REQUIRED WORK:
Work out how many lines in the entries contain the string "energy", and give nothing but that number.

────────────────────────────────────────

[PET-OMat-S (machine-learned potential)] ordered In₀.₆Al₀.₄As (space group R3m): average volume per atom = 27.1 Å³/atom
[DFT (PBEsol)] KNaLi₂Be₄P₄ (space group C2/m): ΔE_f = -0.49 eV atom⁻¹
[PET-OMat-S (machine-learned potential)] Sc2Ru2Al (space group Immm), -0.8% biaxial strain in the (001) plane: lowest zone-centre optic mode frequency (negative when imaginary) = 120.3 1/cm
[QSGW] AlAsO₄ (space group F-43m): theoretical electronic band gap = 9.56 eV
[DFT (PBEsol)] SrMgS₂O₈ (space group R-3), biaxial ε_∥ = +3%, (0001) plane: lowest zone-centre optic mode frequency (negative when imaginary) = 70.16 1/cm
[DFT (PBEsol)] Mg2Hg2ZnSe5 (space group R3m) (remark: without LO-TO splitting): highest optical phonon frequency at Γ = 305 1/cm
[PET-MAD-S 1.6 (machine-learned potential)] Ca2Au2AsBi (space group P3m1): K_0 = 51 GPa
[r2SCAN+SOC] Pt₂Cd (space group P-3m1): density of states within about 0.2 eV of the Fermi energy = 0.510 states/eV per atom, average Fermi velocity = 5.795 10⁵ m/s
[DFT-LDA] AlGa₂P₂Sb (space group Cm), +2% (100) biaxial strain, out-of-plane dimension fixed: energy relative to the unstrained structure = 9.956 meV atom⁻¹, direction-averaged in-plane stress σ_ip (positive for tension) = 3.422 GPa
[r2SCAN meta-GGA] AgAl₃P₂Se₂ (space group P-4m2): lowest zone-centre optic mode frequency (negative when imaginary) = 38.69 1/cm
[N12] Ta₃VC₂ (space group Pm): density of states within about 0.2 eV of the Fermi energy = 0.336 states/eV per atom
[GAM] La2Zn2AsSbO2 (space group P4mm), +2.4% biaxial strain in the (001) plane: average volume per atom = 22.1 Å³/atom
[r2SCAN meta-GGA] zinc-blende AlAs (space group F-43m), -2% biaxial strain in the (111) plane (remark: without LO-TO splitting): highest optical phonon frequency at Γ = 372 1/cm [measured: unstrained AlAs (zinc blende, F-43m): highest zone-centre phonon = 363 cm⁻¹ (Raman)]
[HSE06 hybrid DFT] CaAl₂Se₄ (space group Cccm): ΔE_f = -1.37 eV atom⁻¹
[HSE06 hybrid DFT] PbZrO3 (space group R-3c), on the lattice of BaZrO3 (remark: doubtful: two programs disagree under PBEsol): theoretical E_g (direct) = 3.776 eV
[HSE06 hybrid DFT] VPd₂Au (space group P4/mmm), uniaxial [100] strain of +0.75% (remark: without LO-TO splitting): highest optical phonon frequency at Γ = 263 1/cm
[r2SCAN meta-GGA] ordered Sc₀.₅In₀.₅N (space group I4₁/amd): lattice parameter a = 4.604 angstrom, cell length c = 9.136 angstrom, theoretical density = 6.440 g cm⁻³, mean nearest-neighbour distance = 2.249 angstrom, shortest center-to-vertex distance in the Sc coordination polyhedron = 2.231 angstrom, first-shell Sc bond distance (max.) = 2.303 angstrom
[r2SCAN meta-GGA] NaLiTeO₄ (space group I-4) (remark: without LO-TO splitting): highest optical phonon frequency at Γ = 796 1/cm
[r2SCAN meta-GGA] Sc₂AlF₉ (space group P-3m1), biaxial ε_∥ = -2.4%, (0001) plane: ε(0) = 6.4
[PET-MAD-S 1.6 (machine-learned potential)] MgCd₅S₄Te₂ (space group P1) (remark: without LO-TO splitting): highest optical phonon frequency at Γ = 333 1/cm
[DFT (PBEsol)] Cd3ZnSe3Te (space group Cm), at 3 GPa: lowest zone-centre optic mode frequency (negative when imaginary) = 19.62 1/cm
[DFT (PBEsol)] Ir₄PdAuZn₆ (space group I4/mmm): theoretical electronic band gap = 0.00 eV
[GFN1-xTB (tight binding)] In3Al2P3As2 (space group R3m), at 3 GPa: average volume per atom = 23.5 Å³/atom
[DFT (PBEsol)] ZrCoAs (space group F-43m), +2.4% (001) biaxial strain, out-of-plane dimension fixed (remark: without LO-TO splitting): highest optical phonon frequency at Γ = 242 1/cm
{"formula": "Ti3SiO", "sg": "Cmcm", "xc": "HISS", "calculated band gap [eV]": 0.00}
{"formula": "tetragonal Au1 Cl6 Cu1 K2", "sg": "I4/mmm, no. 139", "case": "+0.5% isotropic strain within the (001) plane", "xc": "HSE06", "remark": "doubtful: the step to a band edge, which was taken from another method's bands, may not hold here", "calculated band gap [eV]": 1.07}
{"formula": "orthorhombic Ca4 O8 Si1 Sn1", "sg": "Cmmm, no. 65", "case": "lattice parameters set to Ca4SiGeO8 values", "xc": "vdW-DF2", "calculated band gap [eV]": 4.35}
{"formula": "triclinic P1 S4 Sc1", "sg": "P-1, no. 2", "case": "-0.75% isotropic strain within the (001) plane", "xc": "rev-vdW-DF2", "calculated band gap [eV]": 1.58}
{"formula": "tetragonal Bi2 Mg4 O1", "sg": "I4/mmm, no. 139", "xc": "HSE06", "calculated band gap [eV]": 0.25}
{"formula": "PdAu2Al4", "sg": "R-3m", "xc": "N12", "calculated band gap [eV]": 0.00}
{"formula": "monoclinic In2 O4 Yb1", "sg": "C2/m, no. 12", "case": "+3% shear, axes [0001] and [1-100]", "xc": "HSE06", "remark": "4f levels left out", "calculated band gap [eV]": 1.91}
{"formula": "orthorhombic Au1 Bi4 Pd5", "sg": "Immm, no. 71", "case": "pressure: 6 GPa", "xc": "PBEsol", "calculated band gap [eV]": 0.00}
{"formula": "orthorhombic Mg1 Pb2 S4 Zn1", "sg": "Pmm2, no. 25", "case": "lattice parameters set to Pb2MgSnS4 values", "xc": "HSE06", "calculated band gap [eV]": 1.52}
{"formula": "Sc3SbIn2F14", "sg": "Imm2", "case": "at 20 GPa", "xc": "sX-LDA", "calculated band gap [eV]": 3.75}
{"formula": "rhombohedral B1 In1 N2", "sg": "R3m, no. 160", "xc": "HSE06@PBE", "calculated band gap [eV]": 1.89}
{"formula": "tetragonal S4 Si1 Zr1", "sg": "I41/amd, no. 141", "xc": "GW (G₀W₀@PBE)", "remark": "doubtful: the result may have an error that comes from the set-up or the analysis", "calculated band gap [eV]": 2.11}
{"formula": "tetragonal Co3 Ni1", "sg": "P4/mmm, no. 123", "xc": "PBEsol", "calculated band gap [eV]": 0.00}
{"formula": "tetragonal Pt3 Sb4 Sr2", "sg": "P-4m2, no. 115", "xc": "LDA", "calculated band gap [eV]": 0.00}
{"formula": "Fe3Sn2", "sg": "R-3m", "case": "-1.5% biaxial strain in the (0001) plane", "xc": "r²SCAN", "calculated band gap [eV]": 0.00}
{"formula": "hexagonal Co4 In1 Ni1", "sg": "P-6m2, no. 187", "xc": "HSEsol", "calculated band gap [eV]": 0.00}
When a neutral W vacancy (site 1 of 2) in WMoN2 (P3m1) (32-atom cell) is calculated with DFT (PBE), the mean outward displacement of first-shell atoms from the defect site is 0.033 Å and the greatest distance moved by any host atom is 0.205 Å.
We ran DFT (r2SCAN) on a neutral vacant cadmium site (VCd) (site 2 of 2) in orthorhombic ordered Cd<sub>0.75</sub>Mg<sub>0.25</sub>S<sub>0.5</sub>Se<sub>0.5</sub> (#35) (supercell of 32 atoms) and found that its mean outward displacement of first-shell atoms from the defect site is -0.079 Å and its greatest distance moved by any host atom is 0.110 Å.
When a neutral tungsten antisite on the selenium site (WSe) (next to 3 Nb) in hexagonal NbWSe<sub>4</sub> (#187) (supercell of 24 atoms) is calculated with rVV10, the mean outward displacement of first-shell atoms from the defect site is -0.119 Å and the greatest distance moved by any host atom is 0.136 Å.
When a neutral Al vacancy (site 2 of 4) in Al4Se3S (P3m1) (32-atom cell) is calculated with r²SCAN+D3(BJ), the mean outward displacement of first-shell atoms from the defect site is -0.654 Å and the greatest distance moved by any host atom is 1.249 Å.
When a neutral N vacancy (next to 6 Ti) in Ti2SnCN2 (P3m1) (24-atom cell) is calculated with DFT (PBEsol), the mean outward displacement of first-shell atoms from the defect site is 0.083 Å and the greatest distance moved by any host atom is 0.093 Å.
When a neutral vacant arsenic site (VAs) in B8 aluminum arsenide (supercell of 72 atoms) is calculated with DFT (r2SCAN), the mean outward displacement of first-shell atoms from the defect site is 0.242 Å and the greatest distance moved by any host atom is 0.243 Å.
When a neutral vacant oxygen site (VO) (site 3 of 4) in monoclinic NbTi<sub>3</sub>O<sub>8</sub> (#10) (supercell of 24 atoms) is calculated with DFT (PBE), the mean outward displacement of first-shell atoms from the defect site is 0.219 Å and the greatest distance moved by any host atom is 0.255 Å.
When a neutral vacant nitrogen site (VN) (site 5 of 6) in trigonal Ga<sub>5</sub>InN<sub>6</sub> (#156) (supercell of 48 atoms) is calculated with DFT (r2SCAN), the mean outward displacement of first-shell atoms from the defect site is -0.031 Å and the greatest distance moved by any host atom is 0.118 Å.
Task: estimate the PBEsol on HSE06 geometries result for Ti on Zr's site in monoclinic ZrO2 in P21/c (charge +2, spin 1, about C1 symmetry, nucleus: Zr with 7 O at 2.02 to 2.33 Å, 2.33 Å from the atom with the most spin) (remark: hardly checked against measurements for such a metal; a lower, rearranged state exists; the isotropic part is numerically unsure by about 3 MHz; the isotropic part lacks core polarization).
Answer: isotropic ⁹¹Zr hyperfine coupling a 6.90 MHz

Q: What does DD-PBE0 on HSE06 geometries give for a F–vacancy defect pair ($\mathrm{F_{O}}$–$\mathrm{Va_{O}}$) in HZO (HfZrO$_{4}$) in Pc (polar orthorhombic phase, Hf and Zr in alternate (001) planes, charge 0, spin 1/2, on the O site with 2 Hf and 1 Zr at a mean 2.11 Å and the O site with 2 Hf and 2 Zr at a mean 2.19 Å, about C1 symmetry, nucleus: Zr with 6 O at 2.07 to 2.25 Å, with the most spin) (remark: hardly checked against measurements for such a metal; much of the isotropic part may be the PAW potential's error; the isotropic part is numerically unsure by about 3 MHz; the orbital term is left out, and may be large; the isotropic part lacks core polarization)?
A: The isotropic ⁹¹Zr hyperfine coupling a is 28.3 MHz.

────────────────────────────────────────

SOLUTION:
3